Mandatory Campaign Esperanto and Poetry

by Bob Schwartz

The First Amendment forbids the government from controlling how political candidates campaign. Which seems a shame, since the abuse of language, logic, and truth that goes on often seems criminal, a form of citizen abuse.

But if we could make some changes, it might be fun and even enlightening. So instead of having to endure candidates pandering with their (sometimes questionable) fluency in Spanish, we could require all of them to campaign in Esperanto.

Jeb Bush might then have launched his campaign this way, almost certainly capturing the Esperanto vote:

En ajna lingvo, mia mesaĝo estos optimisma ĉar mi estas certa ke ni povos fari la jardekoj tuj antaŭ la plej granda tempo iam esti viva en tiu mondo.

Ke hazardo, ke espero postulas pli bona kiu estas en ni, kaj Mi gxin donos mian ĉiuj.

Mi kampanji kiel mi utilus, irante ĉie , parolante al ĉiuj, observante Miajn vorto, alfrontante la demandoj sen flinching, kaj restante fidela al kion mi kredas.

Mi prenos nenio kaj neniu por sentado. Mi kuras kun koro.

Mi kuras por gajni.

Ĝi komencas tie kaj nun.

Kaj mi petas vian voĉdonon.

Dankon. Dio benu vin.

In any language, my message will be an optimistic one because I am certain that we can make the decades just ahead the greatest time ever to be alive in this world.

That chance, that hope requires the best that is in us, and I will give it my all.

I will campaign as I would serve, going everywhere, speaking to everyone, keeping my word, facing the issues without flinching, and staying true to what I believe.

I will take nothing and no one for granted. I will run with heart.

I will run to win.

It begins here and now.

And I’m asking for your vote.

Thank you. God Bless You.

Even better, let us require all candidates to campaign in poetry, rather than in their often overextended, useless, uninspired, and uninspiring prose.
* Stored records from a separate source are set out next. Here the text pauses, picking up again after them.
Relaxed structures: NiF4

In NiF4, one F atom in 28 (3-fold site) was replaced by O, S or Cl. All runs used one cell of 35 atoms, in which the atoms and the lattice relaxed.

NiF4 (P-1), spin-polarized, relaxed in r2SCAN+rVV10:
{"group": "P-1", "cell": {"a": 3.048, "b": 3.05, "c": 7.709, "alpha": 97.23, "beta": 90.01, "gamma": 119.98}, "sites": [["F", "2i", 0.3063, 0.6128, 0.8732], ["F", "2i", 0.4614, 0.9229, 0.5833], ["Ni", "1a", 0, 0, 0]]}

NiF4 (started in P-1), spin-polarized, relaxed in rVV10 (doubtful: it relaxed to a cell whose proportions differ from the given one's by over 8%):
{"group": "C2/m", "cell": {"a": 5.403, "b": 3.112, "c": 7.693, "beta": 97.21}, "sites": [["F", "4i", 0.0436, 0.5, 0.415], ["F", "4i", 0.1896, 0.5, 0.1273], ["Ni", "2a", 0, 0, 0]]}

O substituting for F (3-fold site) in NiF4 (P-1), 1 in 28, spin-polarized, relaxed in r2SCAN+rVV10:
35
Lattice="2.6393 7.6101 -0.0584 -5.2742 6.0896 0.1132 -3.5918 -1.5262 7.699" pbc="T T T"
F 0.87 4.603 0.924
F -1.756 3.002 0.979
F -1.763 6.047 1.027
F -4.333 7.619 1.038
F 0.946 7.614 0.96
F -1.761 9.176 1.02
F -4.377 4.569 1.059
F -2.82 3.031 3.228
F -0.194 4.568 3.169
F -0.181 7.605 3.167
F -2.83 9.143 3.233
F -5.452 4.57 3.297
F -2.874 6.081 3.297
F -5.443 7.603 3.287
F -0.754 7.605 4.448
F -3.383 3.041 4.513
F -0.755 4.559 4.455
F -3.397 9.135 4.517
F -6.021 4.563 4.579
F -3.401 6.088 4.6
F -6.017 7.603 4.568
F -4.499 3.035 6.741
F -1.858 4.571 6.68
F -1.847 7.608 6.681
F -4.502 9.125 6.735
F -7.123 4.56 6.795
F -7.134 7.614 6.797
O -4.492 6.084 6.93
Ni -3.618 4.597 7.645
Ni -3.613 7.572 7.639
Ni -3.593 1.519 7.697
Ni -6.191 6.087 7.704
Ni -6.235 3.027 7.754
Ni -8.855 4.569 7.808
Ni -6.242 9.141 7.752

O substituting for F (3-fold site) in NiF4 (P-1), 1 in 28, spin-polarized, relaxed in rVV10 (doubtful: it relaxed to a cell whose proportions differ from the given one's by over 8%):
35
Lattice="2.7024 7.7669 -0.0911 -5.3889 6.2097 0.0019 -3.5851 -1.623 7.6675" pbc="T T T"
Ni -2.695 4.639 -0.012
F -1.796 3.069 0.933
F 0.886 4.697 0.895
F -4.437 7.779 0.923
F 0.977 7.776 0.918
F -1.807 9.377 0.936
F -4.479 4.665 0.972
F -1.814 6.166 0.975
F -2.815 3.071 3.144
F -0.134 4.646 3.105
F -5.498 7.74 3.138
F -0.118 7.74 3.078
F -2.828 9.308 3.107
F -5.507 4.638 3.175
F -2.91 6.181 3.249
F -3.431 3.06 4.45
F -0.747 4.618 4.413
F -6.129 7.721 4.436
F -0.747 7.718 4.379
F -3.445 9.278 4.414
F -6.136 4.608 4.476
F -3.489 6.172 4.582
F -1.796 4.594 6.611
F -7.18 7.691 6.639
F -1.782 7.684 6.583
F -4.497 9.232 6.599
F -4.498 3.025 6.653
F -7.17 4.574 6.666
O -4.487 6.131 6.836
Ni -3.6 7.65 7.528
Ni -3.58 1.482 7.632
Ni -3.608 4.629 7.562
Ni -6.223 6.14 7.58
Ni -6.287 9.259 7.6
Ni -8.954 4.592 7.663

Cl substituting for F (3-fold site) in NiF4 (P-1), 1 in 28, spin-polarized, relaxed in r2SCAN+rVV10:
35
Lattice="2.6619 7.6607 -0.0708 -5.3214 6.1282 0.0969 -3.6197 -1.5482 7.919" pbc="T T T"
Ni 0.04 9.215 0.009
Ni 0.022 3.061 0.103
Ni -2.636 4.599 0.103
Ni -2.675 7.662 0.051
Ni -2.627 10.717 0.109
Ni -5.299 6.121 0.169
F 0.937 4.608 1.012
F -1.691 6.148 0.955
F 0.913 7.652 0.951
F -1.725 9.168 1.012
F -1.747 3.07 1.08
F -4.386 4.596 1.117
F -4.385 7.65 1.124
F -2.636 6.136 3.018
F -0.25 4.533 3.28
F -0.216 7.685 3.277
F -2.993 3.149 3.375
F -5.618 4.54 3.357
F -5.616 7.696 3.358
F -2.904 9.134 3.378
F -3.296 6.126 4.271
F -6.235 4.476 4.614
F -0.782 4.584 4.576
F -0.741 7.672 4.577
F -6.241 7.783 4.61
F -3.506 3.096 4.678
F -3.456 9.14 4.667
Cl -4.515 6.118 6.493
F -4.5 2.987 7.019
F -1.79 4.552 6.953
F -1.803 7.66 6.973
F -4.502 9.207 7.014
F -7.202 4.559 7.067
F -7.205 7.667 7.08
Ni -3.563 4.548 7.894

Cl substituting for F (3-fold site) in NiF4 (P-1), 1 in 28, spin-polarized, relaxed in rVV10 (doubtful: it relaxed to a cell whose proportions differ from the given one's by over 8%):
35
Lattice="2.7199 7.8221 -0.0361 -5.4378 6.2573 0.034 -3.6039 -1.5784 7.843" pbc="T T T"
Ni -2.744 7.829 0.016
Ni 0.033 9.414 0.006
Ni 0.013 3.131 0.095
Ni -2.702 4.698 0.066
Ni -5.424 6.255 0.105
Ni -2.694 10.949 0.075
F -1.748 6.28 0.925
F 0.937 4.706 1.024
F 0.913 7.817 0.964
F -1.786 9.367 0.992
F -1.802 3.144 1.06
F -4.503 4.695 1.066
F -4.509 7.818 1.076
F -2.662 6.257 2.97
F -2.95 3.176 3.303
F -5.646 4.64 3.277
F -0.175 4.65 3.26
F -0.15 7.828 3.256
F -5.656 7.86 3.276
F -2.882 9.335 3.301
F -3.364 6.252 4.275
F -3.534 3.13 4.622
F -6.301 4.597 4.563
F -0.765 4.668 4.576
F -0.733 7.821 4.574
F -6.312 7.91 4.561
F -3.49 9.35 4.609
Cl -4.51 6.257 6.416
F -4.499 3.059 6.917
F -7.261 4.664 6.939
F -1.732 4.657 6.89
F -7.261 7.832 6.95
F -1.746 7.827 6.91
F -4.502 9.407 6.918
Ni -3.554 4.65 7.81

Relaxed structures: Ama2 Sr2GeSe4(100) on P42/nmc HfO2(100)

2 cells of Sr2GeSe4(100) on 4 of HfO2(100), with [001] along [010]; the film is strained by −2.4% and −4.2% in the plane and +3.4% along its normal. The learned potential PET-MAD placed the film on the substrate, for up to three pairs of terminations. DFT then relaxed up to 6 Å on each side of the interface, with the rest of the substrate held and the rest of the film rigid, and the same atoms of each slab alone.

They could choose any genre or form that suited them and their message. Rhyming or free verse. Classic or experimental. Long or short. Of course, we would be thrilled if they would go with haiku or some other sort of micro poetry. Imagine a campaign speech only 17 syllables long. It would be blissfully over as quickly as it began. By the time they got through “God bless you and God bless the United States of America,” they would have exactly one syllable left. Which given the nonsense that we have to endure, may still be one syllable too many.